[WHAT THIS TASK INVOLVES]: Identify every line in the records below that contains the word "field", and reproduce each one.
MATERIAL SHOWN Start Marker
First-principles data

compound; symmetry; system; method; remark; result; experiment
HfNbSi2; R-3m; -; PET-OMat-S (machine-learned potential); -; "elastic constant C44 95.68 GPa; Poisson's ratio (Hill) 0.362; v_L (polycrystal) 4.932 km s⁻¹; transverse elastic wave velocity in the polycrystal 2.293 km s⁻¹; Debye temperature from elastic constants 292.9 K"; -
Ge2Pt2Th; P4/nmm; -; PET-OMat-S (machine-learned potential); -; "elastic constant C44 21.46 GPa; Poisson's ratio (Hill) 0.422; v_L (polycrystal) 3.644 km s⁻¹; transverse elastic wave velocity in the polycrystal 1.336 km s⁻¹; Debye temperature from elastic constants 168.2 K"; -
CoFe6Ni2Pt; P4mm; -; MACE-MPA-0 (machine-learned potential); -; "elastic constant C44 118.1 GPa; Poisson's ratio (Hill) 0.355; v_L (polycrystal) 5.243 km s⁻¹; transverse elastic wave velocity in the polycrystal 2.487 km s⁻¹; Debye temperature from elastic constants 361.4 K"; -
Co2IrPdSi8; P4/mmm; -; MACE-MPA-0 (machine-learned potential); -; "elastic constant C44 56.88 GPa; Poisson's ratio (Hill) 0.392; v_L (polycrystal) 5.837 km s⁻¹; transverse elastic wave velocity in the polycrystal 2.462 km s⁻¹; Debye temperature from elastic constants 341.5 K"; -
ordered Sn0.125Ge0.125Si0.75; R3m; -; MACE-MPA-0 (machine-learned potential); -; "elastic constant C44 34.86 GPa; Poisson's ratio (Hill) 0.286; calculated Vickers hardness (empirical relation) 5.766 GPa; v_L (polycrystal) 6.188 km s⁻¹; transverse elastic wave velocity in the polycrystal 3.387 km s⁻¹; Debye temperature from elastic constants 398.6 K"; -
NiCu2AuSn2; I4mm; -; PET-OMat-S (machine-learned potential); -; elastic constant C44 52.34 GPa; -
rock-salt TiN; Fm-3m; -; WC; -; elastic constant C44 170.5 GPa; C44 163 GPa (cubic)
wurtzite GaAs; P63mc; on the lattice of AlAs; GFN1-xTB (tight binding); -; "elastic constant C44 24.78 GPa; Poisson's ratio (Hill) 0.349; v_L (polycrystal) 5.013 km s⁻¹; transverse elastic wave velocity in the polycrystal 2.413 km s⁻¹; Debye temperature from elastic constants 289.6 K"; unstrained GaAs (F-43m): Poisson's ratio 0.24, longitudinal speed of sound 5150 m/s, or 5.15 km/s, transverse speed of sound 3.35 km/s (single crystal, 300 K, piezoelectrically active shear mode), Debye temperature 344 K (0 K)
CdBe3S2Se2; P3m1; -; PET-OMAD-S (machine-learned potential); -; elastic constant C44 31.61 GPa; -
wurtzite InSb; P6_3mc; -; AM05; doubtful; "elastic constant C44 16.58 GPa; Poisson's ratio (Hill) 0.298; calculated Vickers hardness (empirical relation) 2.922 GPa; v_L (polycrystal) 3.481 km s⁻¹; transverse elastic wave velocity in the polycrystal 1.868 km s⁻¹; Debye temperature from elastic constants 189.1 K"; "InSb (F-43m): Poisson's ratio 0.298 (isotropic average of measured elastic constants), microindentation hardness 220 kgf/mm², longitudinal speed of sound 3.59 km/s (293 K), transverse speed of sound 1.91 km/s (293 K); InSb (zincblende, F-43m): Debye temperature 200 K (from elastic constants)"
I2Li4PbSe2; P4/mmm; -; PET-MAD-S 1.6 (machine-learned potential); -; "elastic constant C44 11.23 GPa; Poisson's ratio (Hill) 0.288; v_L (polycrystal) 3.080 km s⁻¹; transverse elastic wave velocity in the polycrystal 1.680 km s⁻¹; Debye temperature from elastic constants 184.2 K"; -
Ga2N3Sc; P6_3mc; -; PET-OMat-S (machine-learned potential); -; "elastic constant C44 51.36 GPa; Poisson's ratio (Hill) 0.297; v_L (polycrystal) 7.019 km s⁻¹; transverse elastic wave velocity in the polycrystal 3.773 km s⁻¹; Debye temperature from elastic constants 537.0 K"; -
Ti; Fm-3m; -; LDA; -; elastic constant C44 57.18 GPa; -
ordered Zn2Ge0.5Si0.5O4; I-4; -; MACE-MPA-0+D3(BJ) (machine-learned potential); -; "elastic constant C44 60.62 GPa; Poisson's ratio (Hill) 0.360; v_L (polycrystal) 6.022 km s⁻¹; transverse elastic wave velocity in the polycrystal 2.813 km s⁻¹; Debye temperature from elastic constants 412.1 K"; -
Cd3In; Pm-3m; constrained to the NbCd3 lattice; r2SCAN; -; "elastic constant C44 6.95 GPa; Poisson's ratio (Hill) 0.433; v_L (polycrystal) 3.713 km s⁻¹; transverse elastic wave velocity in the polycrystal 1.272 km s⁻¹; Debye temperature from elastic constants 159.8 K"; -
Sn2GeSi; P-4m2; -; PBEsol; doubtful; "elastic constant C44 37.44 GPa; Poisson's ratio (Hill) 0.277; calculated Vickers hardness (empirical relation) 4.528 GPa; v_L (polycrystal) 4.385 km s⁻¹; transverse elastic wave velocity in the polycrystal 2.434 km s⁻¹; Debye temperature from elastic constants 266.6 K"; -
CoNiRu2; P3m1; -; PET-OMat-S (machine-learned potential); -; "elastic constant C44 97.17 GPa; Poisson's ratio (Hill) 0.283; v_L (polycrystal) 6.024 km s⁻¹; transverse elastic wave velocity in the polycrystal 3.312 km s⁻¹; Debye temperature from elastic constants 473.3 K"; -
CsF6KSn; P3m1; -; SevenNet-l3i5 (machine-learned potential); -; elastic constant C44 2.23 GPa; -
ordered In0.125Ga0.875Te0.375Se0.625; P3m1; -; PET-MAD-S 1.6+D3(BJ) (machine-learned potential); -; elastic constant C44 9.40 GPa; -
Ba2CoZnS4; P4/mmm; -; PET-OMat-S (machine-learned potential); -; elastic constant C44 3.65 GPa; -
HfO9Sn2Sr3; P4/mmm; -; SevenNet-0 (machine-learned potential); -; "elastic constant C44 73.14 GPa; Poisson's ratio (Hill) 0.259; v_L (polycrystal) 6.320 km s⁻¹; transverse elastic wave velocity in the polycrystal 3.605 km s⁻¹; Debye temperature from elastic constants 494.7 K"; -
InGaS3; R32; -; MACE-MPA-0 (machine-learned potential); -; elastic constant C44 14.38 GPa; -
ordered Ga0.5Al0.5P0.5Sb0.5; P3m1; -; PET-OMat-S (machine-learned potential); -; "elastic constant C44 24.88 GPa; Poisson's ratio (Hill) 0.270; calculated Vickers hardness (empirical relation) 4.766 GPa; v_L (polycrystal) 4.928 km s⁻¹; transverse elastic wave velocity in the polycrystal 2.767 km s⁻¹; Debye temperature from elastic constants 313.0 K"; -
PdCoSi; P-62m; -; PET-OMat-S (machine-learned potential); -; "elastic constant C44 103.3 GPa; Poisson's ratio (Hill) 0.327; v_L (polycrystal) 5.841 km s⁻¹; transverse elastic wave velocity in the polycrystal 2.963 km s⁻¹; Debye temperature from elastic constants 424.0 K"; -
CoMgO2; R-3m; -; rigid-ion Morse (force field); -; "elastic constant C44 92.55 GPa; Poisson's ratio (Hill) 0.252; v_L (polycrystal) 7.652 km s⁻¹; transverse elastic wave velocity in the polycrystal 4.408 km s⁻¹; Debye temperature from elastic constants 687.1 K"; -
ordered CdSe0.5Te0.5; R3m; -; bond-order (force field); -; elastic constant C44 18.49 GPa; -
ordered ZnIn1.5Al0.5O4; R-3m; -; SevenNet-0 (machine-learned potential); -; "elastic constant C44 51.90 GPa; Poisson's ratio (Hill) 0.330; v_L (polycrystal) 6.035 km s⁻¹; transverse elastic wave velocity in the polycrystal 3.037 km s⁻¹; Debye temperature from elastic constants 438.0 K"; -
Cd2SSe; P-4m2; -; MACE-MPA-0 (machine-learned potential); -; "elastic constant C44 20.94 GPa; Poisson's ratio (Hill) 0.363; v_L (polycrystal) 3.550 km s⁻¹; transverse elastic wave velocity in the polycrystal 1.646 km s⁻¹; Debye temperature from elastic constants 181.4 K"; -
RbWN2F; P4/mmm; -; PET-MAD-S 1.6 (machine-learned potential); -; "elastic constant C44 87.89 GPa; Poisson's ratio (Hill) 0.198; v_L (polycrystal) 6.261 km s⁻¹; transverse elastic wave velocity in the polycrystal 3.841 km s⁻¹; Debye temperature from elastic constants 529.3 K"; -
TiSnS4; I-4; -; PET-OMAD-S (machine-learned potential); -; elastic constant C44 13.29 GPa; -
ordered InGa0.5Al0.5O3; R3; -; SevenNet-l3i5 (machine-learned potential); -; "elastic constant C44 68.19 GPa; Poisson's ratio (Hill) 0.293; v_L (polycrystal) 6.465 km s⁻¹; transverse elastic wave velocity in the polycrystal 3.497 km s⁻¹; Debye temperature from elastic constants 522.0 K"; -
As2GaIn2N; I-4m2; -; PET-MAD-S 1.6+D3(BJ) (machine-learned potential); -; "elastic constant C44 47.50 GPa; Poisson's ratio (Hill) 0.298; calculated Vickers hardness (empirical relation) 5.636 GPa; v_L (polycrystal) 4.663 km s⁻¹; transverse elastic wave velocity in the polycrystal 2.501 km s⁻¹; Debye temperature from elastic constants 299.1 K"; -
MATERIAL SHOWN End Marker
[RESULT OF THE TASK]:
CoMgO2; R-3m; -; rigid-ion Morse (force field); -; "elastic constant C44 92.55 GPa; Poisson's ratio (Hill) 0.252; v_L (polycrystal) 7.652 km s⁻¹; transverse elastic wave velocity in the polycrystal 4.408 km s⁻¹; Debye temperature from elastic constants 687.1 K"; -
ordered CdSe0.5Te0.5; R3m; -; bond-order (force field); -; elastic constant C44 18.49 GPa; -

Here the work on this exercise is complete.